* _Assignment_: Copy each line from the records below in which the word "directional" is found.

---------- Entries shown

Simulation summary

Q: What does PET-OMat-S (machine-learned potential) give for TiPtSi [P63mc] (remark: without LO-TO splitting)?
A: The maximum zone-center phonon frequency (no LO-TO splitting) is 331 cm-1.

Q: What does DFT-r2SCAN give for Ta3WAs4 [P-1]?
A: The ΔEf is -0.4 eV atom⁻¹.

Q: What does DFT-HSE06 give for Li2InGaSSe3 [P1]?
A: The electron band mass is 0.27 m_0.

Task: estimate the DFT-r2SCAN result for W4N3 [Cmmm].
Answer: ΔEf -0.1 eV atom⁻¹

Q: What does DFT-HSE06 give for CuCo5 [Cmmm] (remark: doubtful: the cell isn't fully relaxed)?
A: The net spin moment is 1.6 Bohr magnetons per atom.

Q: What does DFT (LDA) give for silicon monosulfide (SiS) [Cmc21] (+1.5% uniaxial deformation along [100])?
A: The cell volume per atom is 21 Å³/atom.

Task: estimate the DFT-r2SCAN result for Au3Sb [Pm-3m].
Answer: cell volume per atom 19 Å³/atom

Task: estimate the PBEsol+DMFT result for α-NbPd3.
Answer: largest paramagnetic-state d-shell local moment at long times 0.184 μ_B, largest unscreened (instantaneous) d-shell local moment 1.773 μ_B and quasiparticle mass enhancement factor m*/mb 1.149

Task: estimate the HSE06+D3(BJ) result for h-ditungsten trinitride (+1.2% uniaxial deformation along [0001]).
Answer: electronic DOS in a window of about ±0.2 eV centered on the Fermi energy 0.273 states/eV per atom, strain energy Es 0.742 meV per atom and uniaxial stress (tension positive) 1.646 GPa

Task: estimate the DFT-HSE06 result for RaCr2Bi2 [I4/mmm] (+1% equibiaxial strain in (110)).
Answer: net spin moment 0.0 Bohr magnetons per atom

Q: What does DFT-r2SCAN give for LaHfNO2 [Pmma]?
A: The calculated direct band gap is 1.703 eV.
As measured, LaHfNO2 (Pnma) has a band gap of 3.35 eV.

Q: What does AM05 give for K4InBrCl4 [Cm] (-2.4% equibiaxial strain in (001))?
A: The hole conductivity effective mass (directional harmonic mean) is 0.829 m_0.

Q: What does DFT-r2SCAN give for AgCuCoSn [Pmmm] (under +1.5% shear between [010] and [100])?
A: The electronic DOS in a window of about ±0.2 eV centered on the Fermi energy is 0.620 states/eV per atom, the ⟨vF⟩ is 3.823 10⁵ m/s, the strain energy Es is 0.895 meV per atom and the τ_shear is 1.316 GPa.

Q: What does DFT-PBEsol give for Sr2LuInTe4 [Cmmm] (P2/m order with 62% unlike pairs)?
A: The cell volume per atom is 34 Å³/atom.

Q: What does HLE17 give for AgInSe2 [P42/m] (-1% uniaxial strain along [100])?
A: The electron band mass is 0.55 m_0.

Q: What does non-SCC DFTB+LJ (tight binding) give for C15H10O2 [P-1] (pressurized to 1.5 GPa) (remark: doubtful)?
A: The hole conductivity effective mass (directional harmonic mean) is 9.021 m_0.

Calculated properties

We ran r²SCAN+rVV10 on ordered W₅Ge₀.₅Si₂.₅ [Fmm2, No. 42] (uniaxially strained by +3.6% along [010], zero transverse strain) and found that its density of states within about 0.4 eV of the Fermi energy is 0.541 states/eV per atom.
We ran GGA-PBEsol on ordered Ge₀.₂₅Si₀.₇₅O₂ [C2, No. 5] (uniaxial strain ∥ [100]: -1.6%) and found that its lattice parameter a is 6.965 Å, its cell parameter along the b axis is 7.086 Å, its cell length c is 6.970 Å, its ρ is 2.750 g/cm3, its average nearest-neighbor distance ⟨dNN⟩ is 1.645 Å and its distance from oxygen to the closest atom in its first coordination shell is 1.630 Å.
Computed values

According to SCAN, HfSi<sub>2</sub> (hafnium disilicide) (P6/mmm) has an average volume per atom of 15.9 Å3/atom. In experiments on HfSi2 (Cmcm), the volume is 16.23 Å³/atom (diffraction).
Calculated properties

Al2 Mg2 S2 Se3 (P-3m1, trigonal), -3% uniaxial strain along [1-100] / HSE06+D3 / lattice constant a: 3.728 Å / lattice constant c: 15.86 Å / density: 3.443 g/cm³ / mean distance to the nearest neighbour: 2.354 Å / shortest distance from Al to its first shell of neighbours: 2.156 Å / longest distance from Al to its first shell of neighbours: 2.156 Å
Nb1 Si4 W1 (P4/nmm, tetragonal) / PET-OMat-S (machine-learned potential) / bulk modulus: 186 GPa
Sn1 Y2 Zn6 (P-3m1, trigonal) / r2SCAN / volume: 19 Å³ per atom
Ba2 Cd1 O3 (C2/c, monoclinic) / PBEsol / transverse speed of sound in a polycrystal: 2.094 km/s / elastic Debye temperature: 262.8 K
Ag2 Cu1 Ni1 (C2/m, monoclinic) / PBEsol / net magnetic moment: 0.1 μB per atom
Ba2AuO2F (R-3m) / DD-RSH-CAM / computed band gap: 5.1 eV
Al6 Co1 Ir2 Ti3 (Cmmm, orthorhombic), at 20 GPa / HSE06 / computed band gap: 0.0 eV
Cl6 S1 Tl2 (Fm-3m, cubic) / HSE06 / formation energy: -0.5 eV per atom
Co1 Zn1 Zr1 (Cmcm, orthorhombic), -0.8% uniaxial strain along [001] / LDA / volume: 14 Å³ per atom
Al1 Ga1 Pt2 (I4/mmm, tetragonal) / MS2 / density of states within about 0.2 eV of the Fermi level: 0.379 states/eV per atom / mean Fermi velocity: 8.870 10⁵ m/s
Ga2 Mg1 Sr1 (R3m, rhombohedral) / HSEsol / computed band gap: 0.0 eV
C1 Cr1 N1 Zr1 (R3m, rhombohedral) / HSE06 (remark: not the ground state) / formation energy: -0.8 eV per atom
LiNbO3-type magnesium titanate (R3c, rhombohedral), +2% biaxial strain in the (10-10) plane, other dimensions held / optPBE-vdW / energy relative to the unstrained cell: 8.363 meV/atom / mean in-plane stress, positive in tension: 6.462 GPa
Cd1 S4 Zn3 (R3m, rhombohedral), at 3 GPa / r2SCAN+D3(BJ)-ATM / computed band gap: 2.2 eV [lab value: Cd0.25Zn0.75S (alloy, P63mc): band gap = 3.2 eV (film, optical absorption)]
Ga1 Pt1 Sc1 Y1 (Amm2, orthorhombic) / r2SCAN / density of states within about 0.2 eV of the Fermi level: 0.680 states/eV per atom / mean Fermi velocity: 3.452 10⁵ m/s / Drude plasma energy (mean over directions): 3.362 eV / resistivity times mean free path, ρλ (mean over directions): 16.16 10⁻¹⁶ Ω m²
Mg1 O2 Zn1 (R3m, rhombohedral), -1% biaxial strain in the (0001) plane / GLLB-SC / computed smallest direct gap: 3.879 eV [lab value: Mg1 O2 Zn1 (alloy, P63mc): band gap = 4.5 eV (film)]
Cs1 I2 In1 (C2/c, monoclinic) / PBEsol / bulk modulus: 8 GPa
MgCd2BeSSe3 (Pm) / r2SCAN+SOC / mean electron effective mass: 0.18 electron masses
Cd2 Li2 P1 Sb1 (R3m, rhombohedral) / revPBE0 / computed band gap: 1.1 eV
stishovite (SiO2) (P42/mnm) / PBEsol / volume: 8 Å³ per atom [lab value: volume = 7.75 Å³/atom (diffraction)]
AgBiOTe (P4/nmm) / r2SCAN / volume: 21 Å³ per atom
Bi1 In3 O16 Ta4 (P1, triclinic) / PBEsol / elastic Debye temperature: 386.5 K
Bi2 In1 Sr1 (C2/m, monoclinic) / vdW-DF-cx / volume: 31 Å³ per atom
Ga1 Mg1 Rh1 Ti1 (F-43m, cubic) / LDA (VWN) / mean electron effective mass: 1.56 electron masses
formula	symmetry	system	method	remark	quadrupole coupling eQVzz/h of ⁹¹Zr [MHz]
monoclinic ZrO2	P21/c	Cu on Zr's site, charge -2, spin 1/2, about C1 symmetry, nucleus: Zr with 7 O at 2.01 to 2.31 Å, 3.6 Å from the atom with the most spin	r2SCAN on HSE06 geometries	not checked against measurements	-30.2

First-principles data

DFT (r2SCAN) gives rhombohedral Sn3SbO4F3 in R3 a mass density of 5.049 g/cm3, a mean nearest-neighbor separation of 2.009 Å, a unit-cell edge length a of 13.18 Å, a length of lattice vector c of 3.928 Å and an average Sb-site bond length (4 nearest neighbors) of 1.923 Å. MACE-MPA-0 (machine-learned potential) gives tetragonal Ru3W in I4/mmm a mean atomic volume of 14.5 A^3/atom.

--------------------

* _Task solution_:
A: The hole conductivity effective mass (directional harmonic mean) is 0.829 m_0.
A: The hole conductivity effective mass (directional harmonic mean) is 9.021 m_0.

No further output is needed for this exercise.